In delivering this opinion, we have assumed the genuineness of all signatures, the legal capacity of natural persons, the authenticity of all documents submitted to us as originals, the conformity to originals of all documents submitted to us as certified, photostatic or conformed copies, the authenticity of originals of all such latter documents, and the accuracy and completeness of all records, information and statements submitted to us by officers and representatives of the Company. In making our examination of documents executed by parties other than the Company, we have assumed that such parties had the power, corporate or other, to enter into and perform all obligations thereunder and have also assumed the due authorization of all requisite action, corporate or other, and execution and delivery by such parties of such documents and the validity and binding effect thereof with respect to such parties.

 

The opinion expressed below is based on the assumption that the Registration Statement, and any amendments or supplements thereto (including any post-effective amendments) have been filed by the Company with the Commission and will be effective at the time that any of the Securities are issued, and that persons acquiring the Securities will receive a prospectus containing all of the information required by Part I of the Registration Statement before acquiring such Securities.
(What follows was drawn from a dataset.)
DFT results

Within r²SCAN+rVV10, La2AuAlTe5 in Cmc21 is found to have a Te 5s electron count per atom (filled states) of 1.7, an occupied Te 5s band centre relative to the VBM of -11.20 eV, a Te 5p electron count per atom (filled states) of 4.4 and an occupied Te 5p band centre relative to the VBM of -2.63 eV.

We further assume that the Securities will continue to be duly and validly authorized on the dates that the Securities are issued, and, upon the issuance of any of the Securities, the total number of shares of Common Stock of the Company issued and outstanding after giving effect to such issuance of such Securities will not exceed either the total number of shares of Common Stock that the Company is then authorized to issue under its Articles, as amended as of the date of such issuance.

 

On the basis of the foregoing, and subject to the qualifications, assumptions, and limitations set forth herein, we are of the opinion that the Shares have been duly authorized and, when, as and if, issued and paid for as described in the Registration Statement and the Prospectus Supplement, in accordance with the Directors’ Resolutions, such Securities will be validly issued, fully paid and nonassessable.

 

Our opinion is subject to the effect of applicable bankruptcy, insolvency, reorganization, moratorium, fraudulent conveyance, fraudulent transfer, marshalling or similar laws affecting creditors’ rights and remedies generally; general principles of equity, including without limitation, concepts of materiality, reasonableness, good faith and fair dealing (regardless of whether such enforceability is considered in a proceeding in equity or at law); and limitations on enforceability of rights to indemnification or contribution by federal or state securities laws or regulations or by public policy.

 

This opinion is limited to the present laws of the State of Nevada. We express no opinion as to the laws of any other jurisdiction, of the United States of America, or to any state “Blue Sky” laws and regulations, and no opinion regarding the statutes, administrative decisions, rules and regulations or requirements of any county, municipality or subdivision or other local authority of any jurisdiction.

 

We do not undertake to advise you or anyone else of any changes in the opinions expressed herein resulting from changes in law, changes in fact or any other matters that hereafter might occur or be brought to our attention.

 

We hereby consent to the sole use of this opinion as an exhibit to the Company’s Current Report on Form 8-K dated January 28, 2021 and the Registration Statement and to the reference to us under the heading “Legal Matters” in the prospectus forming part of the Registration Statement and the Prospectus Supplement. In giving this consent, we do not admit that we are within the category of persons whose consent is required by Section 7 of the Securities Act and the rules and regulations promulgated thereunder.